INSTRUCTIONS TO FOLLOW:
In the entries below, find the line with "Calculated properties" and the line with "Cd3Be3SSe5 (P3m1), -4.5%". Reproduce those two lines and every line between them exactly, and nothing more.

__________________________________________________

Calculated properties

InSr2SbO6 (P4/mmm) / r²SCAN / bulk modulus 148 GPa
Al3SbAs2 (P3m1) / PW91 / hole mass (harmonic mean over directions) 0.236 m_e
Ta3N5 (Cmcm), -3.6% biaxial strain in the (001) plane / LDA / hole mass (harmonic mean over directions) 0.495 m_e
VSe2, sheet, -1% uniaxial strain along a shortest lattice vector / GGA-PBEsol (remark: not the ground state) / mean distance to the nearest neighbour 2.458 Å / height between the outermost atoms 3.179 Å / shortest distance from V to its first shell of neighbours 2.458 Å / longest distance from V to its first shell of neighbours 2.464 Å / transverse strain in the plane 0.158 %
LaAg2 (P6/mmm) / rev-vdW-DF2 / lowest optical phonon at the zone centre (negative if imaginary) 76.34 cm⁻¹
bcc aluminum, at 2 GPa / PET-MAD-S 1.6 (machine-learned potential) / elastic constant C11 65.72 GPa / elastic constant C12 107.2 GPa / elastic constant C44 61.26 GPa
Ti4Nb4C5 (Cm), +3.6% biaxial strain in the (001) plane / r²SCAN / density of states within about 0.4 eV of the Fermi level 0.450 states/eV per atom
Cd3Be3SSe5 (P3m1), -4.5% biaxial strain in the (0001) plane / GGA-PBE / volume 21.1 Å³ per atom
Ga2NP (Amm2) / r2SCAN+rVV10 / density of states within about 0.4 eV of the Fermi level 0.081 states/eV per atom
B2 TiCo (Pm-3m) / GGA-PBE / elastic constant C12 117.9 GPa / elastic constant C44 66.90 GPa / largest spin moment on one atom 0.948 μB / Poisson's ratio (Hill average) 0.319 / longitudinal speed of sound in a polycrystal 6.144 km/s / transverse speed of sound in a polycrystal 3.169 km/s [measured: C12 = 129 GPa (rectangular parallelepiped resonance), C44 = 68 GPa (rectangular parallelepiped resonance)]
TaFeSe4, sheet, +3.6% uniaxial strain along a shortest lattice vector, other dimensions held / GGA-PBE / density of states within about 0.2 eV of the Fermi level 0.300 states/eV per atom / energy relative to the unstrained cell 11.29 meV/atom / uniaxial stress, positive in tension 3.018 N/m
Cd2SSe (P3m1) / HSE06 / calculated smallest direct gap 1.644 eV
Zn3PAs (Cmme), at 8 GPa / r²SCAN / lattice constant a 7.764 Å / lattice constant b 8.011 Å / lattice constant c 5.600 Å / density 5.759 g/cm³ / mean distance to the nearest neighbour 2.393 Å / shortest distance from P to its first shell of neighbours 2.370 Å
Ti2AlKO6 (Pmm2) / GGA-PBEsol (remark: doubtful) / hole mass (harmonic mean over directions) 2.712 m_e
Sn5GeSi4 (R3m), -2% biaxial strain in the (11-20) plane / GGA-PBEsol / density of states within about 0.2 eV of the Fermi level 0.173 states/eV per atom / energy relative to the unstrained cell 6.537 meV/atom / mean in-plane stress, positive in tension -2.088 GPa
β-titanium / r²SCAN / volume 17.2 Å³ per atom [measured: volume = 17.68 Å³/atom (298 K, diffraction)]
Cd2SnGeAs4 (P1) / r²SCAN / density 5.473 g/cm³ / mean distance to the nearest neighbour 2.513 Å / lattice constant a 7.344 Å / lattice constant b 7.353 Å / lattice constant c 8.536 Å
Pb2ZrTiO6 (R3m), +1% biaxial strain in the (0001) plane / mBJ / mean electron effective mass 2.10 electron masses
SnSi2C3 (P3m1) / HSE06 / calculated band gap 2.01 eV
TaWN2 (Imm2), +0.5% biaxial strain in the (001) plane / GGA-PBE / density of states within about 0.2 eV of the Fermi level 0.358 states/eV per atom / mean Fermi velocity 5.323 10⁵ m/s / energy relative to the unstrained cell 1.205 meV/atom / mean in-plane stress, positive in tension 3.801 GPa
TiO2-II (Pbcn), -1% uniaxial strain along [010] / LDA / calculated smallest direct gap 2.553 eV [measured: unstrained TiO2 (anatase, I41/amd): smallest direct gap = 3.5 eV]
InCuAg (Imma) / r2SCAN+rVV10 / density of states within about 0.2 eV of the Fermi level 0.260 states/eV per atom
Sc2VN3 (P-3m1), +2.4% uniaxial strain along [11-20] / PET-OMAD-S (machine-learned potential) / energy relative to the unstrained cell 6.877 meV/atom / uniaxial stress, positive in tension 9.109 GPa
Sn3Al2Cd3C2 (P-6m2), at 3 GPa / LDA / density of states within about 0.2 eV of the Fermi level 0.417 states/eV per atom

__________________________________________________

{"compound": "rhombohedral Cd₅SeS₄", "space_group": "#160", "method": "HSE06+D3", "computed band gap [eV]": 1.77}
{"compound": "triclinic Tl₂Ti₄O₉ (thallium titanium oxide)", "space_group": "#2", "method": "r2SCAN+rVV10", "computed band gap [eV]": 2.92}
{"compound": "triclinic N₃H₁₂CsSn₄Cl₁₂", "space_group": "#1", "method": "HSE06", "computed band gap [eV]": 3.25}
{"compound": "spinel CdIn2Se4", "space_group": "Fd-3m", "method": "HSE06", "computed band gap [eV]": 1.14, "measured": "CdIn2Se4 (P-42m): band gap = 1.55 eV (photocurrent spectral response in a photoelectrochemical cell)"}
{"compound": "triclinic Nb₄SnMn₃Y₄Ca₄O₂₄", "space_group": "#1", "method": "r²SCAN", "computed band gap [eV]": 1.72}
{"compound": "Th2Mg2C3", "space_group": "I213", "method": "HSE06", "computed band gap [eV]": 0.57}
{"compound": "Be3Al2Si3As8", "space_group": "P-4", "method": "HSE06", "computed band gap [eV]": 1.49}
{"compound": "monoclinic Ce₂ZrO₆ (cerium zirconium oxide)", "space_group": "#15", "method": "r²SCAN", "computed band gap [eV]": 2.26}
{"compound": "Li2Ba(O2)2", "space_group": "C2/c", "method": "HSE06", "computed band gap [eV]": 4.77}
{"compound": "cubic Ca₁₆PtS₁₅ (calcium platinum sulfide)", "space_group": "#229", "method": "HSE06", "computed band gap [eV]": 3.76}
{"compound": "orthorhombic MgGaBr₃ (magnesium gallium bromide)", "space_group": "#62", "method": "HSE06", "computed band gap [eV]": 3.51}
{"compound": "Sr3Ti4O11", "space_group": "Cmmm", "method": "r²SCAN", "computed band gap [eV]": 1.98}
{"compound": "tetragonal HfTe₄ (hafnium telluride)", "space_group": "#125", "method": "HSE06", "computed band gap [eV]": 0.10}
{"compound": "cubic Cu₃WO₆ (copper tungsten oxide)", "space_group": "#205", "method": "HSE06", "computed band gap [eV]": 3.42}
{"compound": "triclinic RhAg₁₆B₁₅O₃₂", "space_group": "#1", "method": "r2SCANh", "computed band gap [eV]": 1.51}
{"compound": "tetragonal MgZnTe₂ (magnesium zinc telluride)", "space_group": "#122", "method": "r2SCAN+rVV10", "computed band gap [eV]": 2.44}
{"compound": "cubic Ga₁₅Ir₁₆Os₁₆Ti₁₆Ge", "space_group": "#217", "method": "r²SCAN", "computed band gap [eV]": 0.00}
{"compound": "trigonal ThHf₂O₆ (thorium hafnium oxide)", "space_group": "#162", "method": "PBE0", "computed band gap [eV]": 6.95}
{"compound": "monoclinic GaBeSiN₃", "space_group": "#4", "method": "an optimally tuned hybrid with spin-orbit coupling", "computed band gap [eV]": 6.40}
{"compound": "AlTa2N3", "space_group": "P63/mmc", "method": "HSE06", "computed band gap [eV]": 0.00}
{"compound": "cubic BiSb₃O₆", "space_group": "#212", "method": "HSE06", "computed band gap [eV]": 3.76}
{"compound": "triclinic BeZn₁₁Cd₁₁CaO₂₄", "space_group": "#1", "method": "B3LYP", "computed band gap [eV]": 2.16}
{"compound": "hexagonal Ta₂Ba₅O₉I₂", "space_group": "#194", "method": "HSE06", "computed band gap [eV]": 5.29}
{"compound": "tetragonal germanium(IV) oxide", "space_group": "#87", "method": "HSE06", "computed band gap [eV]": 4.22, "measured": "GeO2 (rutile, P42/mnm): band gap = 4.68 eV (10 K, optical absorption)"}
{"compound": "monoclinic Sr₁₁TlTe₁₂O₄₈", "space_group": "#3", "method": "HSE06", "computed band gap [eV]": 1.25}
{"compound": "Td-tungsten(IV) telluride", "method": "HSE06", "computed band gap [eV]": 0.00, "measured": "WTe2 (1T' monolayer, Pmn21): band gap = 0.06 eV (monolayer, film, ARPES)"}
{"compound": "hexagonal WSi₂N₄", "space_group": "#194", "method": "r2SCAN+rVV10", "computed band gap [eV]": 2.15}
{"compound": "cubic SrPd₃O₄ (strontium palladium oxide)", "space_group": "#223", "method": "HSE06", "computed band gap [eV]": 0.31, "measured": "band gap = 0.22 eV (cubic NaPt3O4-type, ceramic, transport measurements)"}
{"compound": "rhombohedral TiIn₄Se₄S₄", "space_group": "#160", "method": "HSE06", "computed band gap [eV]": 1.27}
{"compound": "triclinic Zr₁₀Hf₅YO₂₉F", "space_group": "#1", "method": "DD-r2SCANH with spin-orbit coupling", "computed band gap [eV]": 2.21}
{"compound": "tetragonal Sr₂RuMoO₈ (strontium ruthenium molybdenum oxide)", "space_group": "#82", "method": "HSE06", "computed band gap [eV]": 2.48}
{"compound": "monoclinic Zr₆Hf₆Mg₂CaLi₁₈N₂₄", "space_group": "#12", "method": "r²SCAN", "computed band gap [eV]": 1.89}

__________________________________________________

ANSWER TO THIS PROBLEM:
Calculated properties

InSr2SbO6 (P4/mmm) / r²SCAN / bulk modulus 148 GPa
Al3SbAs2 (P3m1) / PW91 / hole mass (harmonic mean over directions) 0.236 m_e
Ta3N5 (Cmcm), -3.6% biaxial strain in the (001) plane / LDA / hole mass (harmonic mean over directions) 0.495 m_e
VSe2, sheet, -1% uniaxial strain along a shortest lattice vector / GGA-PBEsol (remark: not the ground state) / mean distance to the nearest neighbour 2.458 Å / height between the outermost atoms 3.179 Å / shortest distance from V to its first shell of neighbours 2.458 Å / longest distance from V to its first shell of neighbours 2.464 Å / transverse strain in the plane 0.158 %
LaAg2 (P6/mmm) / rev-vdW-DF2 / lowest optical phonon at the zone centre (negative if imaginary) 76.34 cm⁻¹
bcc aluminum, at 2 GPa / PET-MAD-S 1.6 (machine-learned potential) / elastic constant C11 65.72 GPa / elastic constant C12 107.2 GPa / elastic constant C44 61.26 GPa
Ti4Nb4C5 (Cm), +3.6% biaxial strain in the (001) plane / r²SCAN / density of states within about 0.4 eV of the Fermi level 0.450 states/eV per atom
Cd3Be3SSe5 (P3m1), -4.5% biaxial strain in the (0001) plane / GGA-PBE / volume 21.1 Å³ per atom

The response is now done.